Bradford County Commissioner Mark Smith favors the fee for his county. He said Bradford County needs one to deal with the impact of a drilling boom on prisons, 911 dispatch systems and human services.

"We are still going to be competitive regardless of the impact fee," added Smith.

An analysis by the Democratic House Appropriations Committee estimates the total revenue yield from an impact fee at $178 million the first year increasing to $302 million in the fourth year based on an effective tax rate ranging between 1.4 percent to 2.5 percent.

Rep. Eddie Day Pashinski, D-121, Wilkes-Barre, spoke against the bill in floor debate, saying it offers only crumbs to the public and a smorgasboard to the drillers. The bill lacks provisions requiring the posting of higher bonds by drillers and base-line studies of water quality, he added.

House Minority Leader Frank Dermody, D-33, Allegheny County, said the bill won't prevent a repeat of the anthracite mining legacy of culm dumps, mine fires and acid mine drainage.

House Majority Leader Mike Turzai, R-28, Pittsburgh, said the bill offers a common-sense solution to benefit the public, businesses and landowners receiving gas royalties.

Statewide environmental groups are divided as to whether to accept the bill. PennFuture said the bill provides inadequate protection for water quality while the Growing Greener Coalition welcomed a new revenue source for that state environmental program which has run out of money.

"This legislation gives the Marcellus Shale business community the fiscal and regulatory certainty it wanted," said David Patti, president of the Pennsylvania Business Council.

While the House spent hours debating the bill during two days, there was intense behind-the-scenes efforts to round up the necessary votes to pass the bill. Corbett and Lt. Gov. Jim Cawley were personally involved in the effort Tuesday night.

Key bill provisions include:

- A retroactive impact fee for 2011.

- The impact fee is structured on a sliding scale from $40,000 to $60,000 the first year depending on the price of natural gas and inflation with the fee declining over 15 years.

- The Public Utility Commission will collect the impact fee revenue and distribute the money with 60 percent going to local governments covered under an impact fee ordinance and 40 percent for statewide uses, including Growing Greener, acid mine cleanup, affordable housing needs and rail freight assistance.

- A driller can ask the PUC to determine whether a zoning ordinance is reasonable or not. If the PUC or state courts reject an ordinance, a municipality couldn't collect impact fee revenue unless they changed it.

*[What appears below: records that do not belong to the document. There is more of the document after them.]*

Surrogate-model predictions for materials that may not exist

Calculations on CdGaAlSiAs4 in P-42_1m with ML-r²SCAN (remark: without LO-TO splitting) yield a highest Γ-point phonon frequency of 403 1/cm.
With ML-r²SCAN, we obtain for Na3TlGeSe3O11 in P-1 (remark: without LO-TO splitting) a highest Γ-point phonon frequency of 876 1/cm.
With ML-r²SCAN, we obtain for ZrTi7N8 in Fm-3m (remark: without LO-TO splitting) a highest Γ-point phonon frequency of 626 1/cm.
Calculations on ZrTa(AsO4)3 in R3c with ML-r²SCAN (remark: without LO-TO splitting) yield a highest Γ-point phonon frequency of 1082 1/cm.
Calculations on SrAs2O6 in P6_3/mcm with ML-r²SCAN (remark: without LO-TO splitting) yield a highest Γ-point phonon frequency of 763 1/cm.
Calculations on Cs2HgSn in Cmcm with ML-r²SCAN (remark: without LO-TO splitting) yield a highest Γ-point phonon frequency of 160 1/cm.
With ML-r²SCAN, we obtain for LaF3 in Pm-3m (remark: without LO-TO splitting) a highest Γ-point phonon frequency of 373 1/cm.
With ML-r²SCAN, we obtain for Sr5NbN5 in Pbcm (remark: without LO-TO splitting) a highest Γ-point phonon frequency of 758 1/cm.
Calculations on ScIn2GaN4 in Pmc2_1 with ML-r²SCAN (remark: without LO-TO splitting) yield a highest Γ-point phonon frequency of 669 1/cm.
Calculations on CaAl2O4 in P-31m with ML-r²SCANh (remark: without LO-TO splitting) yield a highest Γ-point phonon frequency of 898 1/cm.
With ML-r²SCAN, we obtain for CsRbSeO3 in P-3m1 (remark: without LO-TO splitting) a highest Γ-point phonon frequency of 809 1/cm.
With ML-r²SCAN, we obtain for Pr2TiN3 in C2/c (remark: without LO-TO splitting) a highest Γ-point phonon frequency of 750 1/cm.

1. Cu2Cd3(SO4)2(OH)6·4H2O in P-1, triclinic: ML-r²SCAN bulk elastic modulus 51 GPa
2. Li2PdSnZn in R3m, (0001) surface: an ML model of the study of adsorption in HSE06 (starting from r²SCAN's structures) adsorption energy E_ads of H at the HSE06 level 0.0 eV
3. β-(Al0.625Ga0.375)2O3/β-Al1.25In0.5Ga0.25O3 heterostructure, strained to β-AlGaO3 (010): an ML model of a dielectric-dependent hybrid+SOC (remark: this method failed a lab check) conduction band offset ΔEc (positive if lower in β-Al1.25Ga0.75O3) -1.1 eV
4. Ta2AgF12 (2L): ML-r²SCAN+rVV10 (remark: this method failed a lab check) separation energy per unit area 0.26 J/m²
5. amorphous Zn51Se21Ti15Al13 oxide: ML-r²SCAN with HSE06's shift (remark: a learned potential made the glass; this method failed a lab check) estimated Tauc band gap 4.1 eV
6. KGaAs4 in Pnma, orthorhombic: ML-r²SCAN shear elastic modulus 23 GPa
7. ScPtLi in P-62m, (30-32) surface: ML-r²SCAN WF 3.3 eV
8. MnRuMgGe in F-43m, cubic: ML-r²SCAN shear elastic modulus 52 GPa
9. film of Ti3AlN(110) on YCuS2(100), fit 2: ML-r²SCAN+rVV10 (remark: this method failed a lab check) work of separation per unit area 2.3 J/m²
10. NiI2 (2L): ML-r²SCAN+rVV10 (remark: this method failed a lab check) separation energy per unit area 0.23 J/m²
11. Cu2Zn3O5 in C2, monoclinic: ML-HSE estimated E_gap 2.5 eV
12. SrGeTe2 in R3m, rhombohedral: ML-r²SCAN and r²SCAN+rVV10 static k value 40
13. Ca5Ta4O15 in P-3c1, trigonal, Ca diffusion via vacancies, ion charge: 2, path: the easiest: ML-HSE06 on a learned potential's paths E_mig 0.8 eV
14. a-Zr–Ti–La–O (15.3 at.% Zr, 14.9 at.% Ti, 3.7 at.% La and 66 at.% O): ML-r²SCAN with HSE06's shift (remark: a learned potential made the glass; this method failed a lab check) estimated Tauc band gap 4.3 eV
15. a-Ga–Zn–Ge–O (31 at.% Ga, 5.2 at.% Zn, 4 at.% Ge and 59.8 at.% O): ML-r²SCAN+rVV10 (remark: a learned potential made the glass) density 5.2 g/cm3
16. Os3Mo in contact with a-HfO2: ML-r²SCAN (remark: a learned potential made the glass; this method failed a lab check) gate electrode EWF 4.3 eV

Compound  Symmetry  Theory  Remark  Result
amorphous Al38Hf38Zr18Si6 oxynitride with 40% N  -  ML-r2SCAN+rVV10  a learned potential made the glass  gravimetric density 6.53 g/cm3
P-3m1 neodymium oxide (0001)/C2/c calcium dialuminate (100) interface  -  ML-r2SCAN+rVV10  this method failed a lab check  separation work 1.31 J m-2
C6H12N2O2S  P-1  ML-r2SCAN+rVV10  -  estimated energy gap 3.82 eV
lithium titanium chromium nitride LiTi5Cr2N9  P6_3mc  ML-r²SCAN  -  ΔEf -1.42 eV/atom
Gd₃H₆BrCl₂ (No. 5), 300 K by ML-r2SCAN+rVV10 → frequency below which heat is carried (50%) 53.7 cm-1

Surrogate-model predictions for possibly hypothetical materials (not first-principles results).

Task: estimate the ML-r²SCAN result for Ag2 Ga1 Mn2 S6 [P4/mmm].
Answer: vibrational free energy (1000 K) -394 meV/atom

Q: What does ML-r²SCAN give for Cu1 Mn3 O12 Sr4 [Im-3m]?
A: The reflectance (450 nm) is 24.3 %.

ML estimates for materials that may not exist:

Task: estimate the ML-r2SCAN+U result for LiLuTi2O6 (R3).
Answer: ΔH$_{f}$ -3.36 eV per atom

Q: What does ML-r2SCAN and r2SCAN+rVV10 give for Sr4GeTe2 (I-42d)?
A: The high-frequency dielectric constant ε$_{∞}$ is 8.4.

Q: What does ML-G0W0 with spin-orbit coupling give for monoclinic TaAlGaSbO$_{8}$ (C2/c)?
A: The predicted electronic band gap is 5.16 eV.

Task: estimate the ML-r2SCAN+rVV10 with HSE06 band edges result for single-layer PdSe$_{2}$ supported on PtTe (remark: this method failed a lab check).
Answer: n-type Schottky barrier 1.10 eV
Within ML-r2SCAN, CoPb on amorphous Al2O3 (remark: a learned potential made the glass; this method failed a lab check) is found to have an effective work function of 4.2 eV. KRhGeSeS3 (R-3) was studied in ML-r2SCAN, where its predicted band gap equals 1.5 eV. Within ML-rev-vdW-DF2, ordered Cs₀.₇₅K₀.₂₅F (Cmmm) is found to have a predicted band gap of 5.3 eV. Within ML-HSE06, Cs₂OHI (P2₁/m) is found to have a predicted band gap of 4.8 eV. Bi₃RhRu₂ (I23) was studied in ML-r2SCAN, where its predicted band gap equals 0.0 eV. Within ML-HSE06+SOC, InP/Al₀.₅₆₂₅Ga₀.₄₃₇₅As₀.₄₃₇₅Sb₀.₅₆₂₅ (substrate: InP(001)) (remark: this method failed a lab check) is found to have a hole barrier from the first layer into the second of -0.7 eV. Mo4Al20Te (I4/m) was studied in ML-r2SCAN, where its predicted band gap equals 0.0 eV. InNi₂Zr₂Sb (R3̄m) was studied in ML-r2SCANh, where its static dielectric constant equals 25. Within ML-r2SCAN, a dilute Sr solute in Sn (I41/amd) is found to have a heat of solution from its element of -1.2 eV. Within ML-r2SCAN+U, with HSE06's ε∞, CaMn(NO3)2 (P-3) is found to have a static dielectric constant of 8. a Sb (0001)/Si₂N₂O (010) stack was studied in ML-r2SCAN+rVV10 with HSE06 band edges, where its electron barrier equals 4.2 eV. Within ML-r2SCAN, neodymium aluminium borate (NdAl₃(BO₃)₄) (P2/c) (temperature: 300) is found to have a mean lattice thermal conductivity with one isotope of each element at 300 K by the Boltzmann equation in r2SCAN of 8 W/(m K). Within ML-rev-vdW-DF2, Pd₃SmS₄ (Pm3̄n) is found to have a formation energy of -1.0 eV/atom. lithium hexafluorophosphate (LiPF₆) (R3̄) was studied in ML-r2SCAN, where its mean electron effective mass equals 0.8 m_e. Ca₂BaSe₃ (P3̄m1) was studied in ML-r2SCAN and r2SCAN+rVV10, where its static dielectric constant equals 12. Within ML-r2SCAN, crystalline MoWC₂ on ZrO₂, with 4.5 interfacial O atoms per nm² (remark: a learned potential made the glass) is found to have a unrelaxed work of separation of 3.1 J/m².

Q: What does ML-r2SCAN give for Cu₂RhGe (P4̄2m, tetragonal)?
A: The permittivity at 633 nm (ε2) is 16.

Task: estimate the ML-r²SCAN+rVV10 with HSE06 band edges result for the La₂O₂Te(103)/cubic CdSe(110) heterojunction, lattice match 3.
Answer: conduction offset (film less substrate) 1.9 eV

Crystal  Space group  Theory  ρ(300 K) [μΩ-cm]
rhombohedral Mg2PPb4  R-3m  ML-PBEsol + spin-orbit coupling  44.6
VRh8Ga2  C2/m  ML-r2SCAN  51
hexagonal lithium copper antimonide (LiCuSb)  P63mc  ML-r2SCAN  18.1
tetragonal scandium silicide (Sc3Si2)  P4/mbm  ML-PBEsol  57
tetragonal lithium iridium selenide (LiIr2Se2)  P-4m2  ML-r2SCAN  45.4
NiAu7  Fm-3m  ML-PBEsol + spin-orbit coupling  8.1
cubic CaY2GaNi8 intermetallic  F-43m  ML-r2SCAN  33.6
cubic hafnium antimonide (HfSb)  P213  ML-PBEsol + spin-orbit coupling  20.5
Ca3Rh4Ge4  I-43m  ML-r2SCAN  113
orthorhombic NaEuCo12 intermetallic  Immm  ML-r2SCAN  16.7
orthorhombic barium aluminum germanide (BaAlGe)  Cmcm  ML-r2SCAN  62
monoclinic Ta4B3W4CN4  Cm  ML-r2SCAN  29.3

Estimates, from a fitted model

Each compound, then its ML-estimated C12 [GPa]
AgHoF₄ = 66
HoB₂Pd₂C = 160
YGa₂Pt₂C = 130
C₁₁.₃Ni₁.₇ = 110
RbTlCdBr₂Cl₂ = 12
Tb2V2O7 = 130
Mn₀.₂Sb₀.₈O₂ = 73
Al₁.₂Cr₀.₈O₃ = 140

# Output of a DFT surrogate for possibly hypothetical materials (not first-principles results)

[ML-RPBE] Pt₂Rh₃ intermetallic (P2₁/m, monoclinic), (010) face: E_ads(O) from RPBE = 0.80 eV
[an ML model of the study of adsorption in HSE06 (starting from r²SCAN's structures)] SrHf16Bi8Pt3 (I4/mcm), (100) surface: F adsorption energy (HSE06) = -2.81 eV
[ML-RPBE] hafnium copper silicide Hf₄CuSi₃ (Pmm2, orthorhombic), (011) face: E_ads(O) from RPBE = -2.16 eV
[an ML model of the study of adsorption in HSE06+D4 (starting from r²SCAN's structures)] lanthanum osmium selenide La₂OsSe (R3̄m, rhombohedral), (112̄0) face: energy of adsorption of CO from the D4-corrected HSE06 hybrid functional = -2.40 eV
[ML-BEEF-vdW, on RPBE's structures] zirconium chromium silicide Zr₆CrSi₂ (P6̄2m, hexagonal), (112̄1) face: adsorption energy ΔE_Cl calculated with the BEEF-vdW functional = -2.92 eV
[ML-RPBE] Sr₂Ir₂Mo₂OF₂(103) slab (I4/mmm, tetragonal): E_ads(C) from RPBE = 2.12 eV
[an ML model of the study of adsorption in HSE06 (starting from r²SCAN's structures)] lead platinum oxide Pb₂PtO₆ (Pnnm, orthorhombic), (011) face: NH₃ adsorption energy (HSE06) = -1.65 eV
[an ML model of the study of adsorption in HSE06 (starting from r²SCAN's structures)] AcY₉CoH₁₅Pd₄(001) slab (Pm, monoclinic): H adsorption energy (HSE06) = -0.51 eV
[ML-RPBE] lithium cerium phosphide Li₂CeP₂ (P3̄m1, trigonal), (101̄0) face: RPBE-calculated adsorption energy E_ads for OH = -0.34 eV
[ML-RPBE] MgRuIrSn intermetallic (P3̄m1, trigonal), (101̄4) face: E_ads(N) from RPBE = -0.47 eV
[ML-DFT (r2SCAN)] BaCaZr2O6 (Imm2), (100) surface: adsorption energy of HCOO calculated with the r²SCAN functional = -1.00 eV
[an ML model of the study of adsorption in HSE06 (starting from r²SCAN's structures)] GdRu₄Au₄Co₂ intermetallic (I4̄2m, tetragonal), (112) face: Cl adsorption energy (HSE06) = -1.67 eV
[ML-DFT (r2SCAN)] Ag₃Zn₃In intermetallic (P6₃/m, hexagonal), (101̄4) face: adsorption energy of OH calculated with the r²SCAN functional = -0.33 eV
[an ML model of the study of adsorption in HSE06+D4 (starting from r²SCAN+rVV10's structures)] RhAu₂Bi₄ intermetallic (C2/m, monoclinic), (201̄) face: ΔE_S* (HSE06+D4) = -0.24 eV
[ML-RPBE] Ag2HgSiSe4 (I-4), (103) surface: RPBE-calculated adsorption energy E_ads for CO = -0.24 eV
[ML-RPBE] Y3Sc21Mo2C14 (Immm), (121) surface: E_ads(H) from RPBE = -1.11 eV
[ML-DFT (r2SCAN)] ZrRu₄In₃ intermetallic (R3̄m, rhombohedral), (0001) face: adsorption energy of H₂O calculated with the r²SCAN functional = -0.45 eV
[an ML model of the study of adsorption in HSE06 (starting from r²SCAN's structures)] YPt₂Cu intermetallic (P4/mmm, tetragonal), (001) face: CO adsorption energy (HSE06) = -1.57 eV
[ML-RPBE] gallium tin selenide GaSnSe (R3̄m, rhombohedral), (0001) face: E_ads(S) from RPBE = 1.22 eV
[ML-DFT (r2SCAN)] Y2Cu3Zn8Al6 (R-3m), (0001) surface: DFT-r2SCAN adsorption energy of atomic carbon = 2.50 eV
[ML-DFT (r2SCAN)] rubidium indium oxide RbIn₃O₅ (Pnma, orthorhombic), (121) face: adsorption energy of NH₃ calculated with the r²SCAN functional = -1.08 eV
[ML-RPBE] Co10GeB3 (Fm-3m), (111) surface: E_ads(H) from RPBE = -0.48 eV
[ML-RPBE] lithium indium aluminum selenide Li₂InAlSe₄ (I4̄, tetragonal), (100) face: E_ads(H) from RPBE = 0.35 eV
[ML-DFT (r2SCAN)] Ga2V4S7 (C2/m), (20-1) surface: adsorption energy of COOH calculated with the r²SCAN functional = -0.37 eV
ML estimates for known or invented materials (not calculations)

Within ML-r²SCAN, TaTi2Ru in No. 123 is found to have a total solar absorptance of an opaque surface of 40 %.
HfMg16Zr7Ir16 in No. 65 was studied in ML-r²SCAN, where its total solar absorptance of an opaque surface equals 41 %.
V5FeMo6W2 in No. 158 was studied in ML-r²SCAN, where its total solar absorptance of an opaque surface equals 35 %.
Within ML-r²SCAN, Y2In5Zn5 in No. 47 is found to have a total solar absorptance of an opaque surface of 31 %.
Within ML-r²SCAN, MgCo2NiPt in Immm is found to have a total solar absorptance of an opaque surface of 34 %.
ZrIn2Al in No. 119 was studied in ML-r²SCAN, where its total solar absorptance of an opaque surface equals 47 %.
Within ML-r²SCAN, Ti2In4Ag3O5 in No. 71 is found to have a total solar absorptance of an opaque surface of 42 %.
Within ML-r²SCAN, MgMn2C in No. 194 is found to have a total solar absorptance of an opaque surface of 47 %.
Within ML-r²SCAN+U, Cr3(PO4)4 in Cccm is found to have a total solar absorptance of an opaque surface of 83 %.
ScRuIrSi in No. 216 was studied in ML-r²SCAN, where its total solar absorptance of an opaque surface equals 50 %.
Within ML-r²SCAN, Hf2NiAu in No. 225 is found to have a total solar absorptance of an opaque surface of 40 %.
La15Sc15Ge5Se24S16 in No. 166 was studied in ML-r²SCAN+rVV10, where its total solar absorptance of an opaque surface equals 70 %.
Ni3In2Ga2 in No. 71 was studied in ML-r²SCAN, where its total solar absorptance of an opaque surface equals 40 %.
Ca8Pd2Sn in No. 12 was studied in ML-r²SCAN, where its total solar absorptance of an opaque surface equals 41 %.
Within ML-r²SCAN, MgPdRh2O6 in No. 65 is found to have a total solar absorptance of an opaque surface of 69 %.
Within ML-r²SCAN, CaAl7 in No. 225 is found to have a total solar absorptance of an opaque surface of 17 %.
Sc2ZrAlAs in P4/mmm was studied in ML-r²SCAN, where its total solar absorptance of an opaque surface equals 48 %.
Within ML-r²SCAN, MgRuIr6 in No. 123 is found to have a total solar absorptance of an opaque surface of 25 %.
Ti6ZnGa in C2/m was studied in ML-r²SCAN, where its total solar absorptance of an opaque surface equals 41 %.
Within ML-r²SCAN, AgZnGe in No. 139 is found to have a total solar absorptance of an opaque surface of 27 %.
Within ML-r²SCAN, Ca4ZrAg in No. 15 is found to have a total solar absorptance of an opaque surface of 36 %.
Within ML-r²SCAN, Au2Zn2Al in Pmmn is found to have a total solar absorptance of an opaque surface of 22 %.
Within ML-r²SCAN, Sr3Au2Al4 in No. 12 is found to have a total solar absorptance of an opaque surface of 40 %.
V4PtAg in No. 36 was studied in ML-r²SCAN, where its total solar absorptance of an opaque surface equals 37 %.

| formula | space group | system | method | result |
|---|---|---|---|---|
| cubic BaMnFe2Ge4 | I-43m | (110) surface plane | an ML model of the study of adsorption in HSE06 (starting from r²SCAN's structures) | adsorption energy of CO by HSE06 -1.49 eV |
| rhombohedral CaCe2NiPdO8 | R3 | (0001) surface plane | an ML model of the study of adsorption in HSE06 (starting from r²SCAN's structures) | adsorption energy of H by HSE06 -1.72 eV |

- Increases notification to nearby property owners of well permit applications from 1,000 feet to 3,000 feet.

- Extends setback distance for wells to 500 feet from existing buildings or water wells.

- Establishes a 1,000-foot setback for a well from a water supply point used by a supplier.

- Extends setback distance for wells to 300 feet from a stream, spring, body of water or wetland greater than one acre.

- Increases the distance and duration of rebuttable presumption for a driller being responsible for pollution of a water supply from 1,000 feet to 2,500 feet and from six months to one year after the completion of a well.

- Increases penalties for criminal violations from up to $300 to up to $1,000.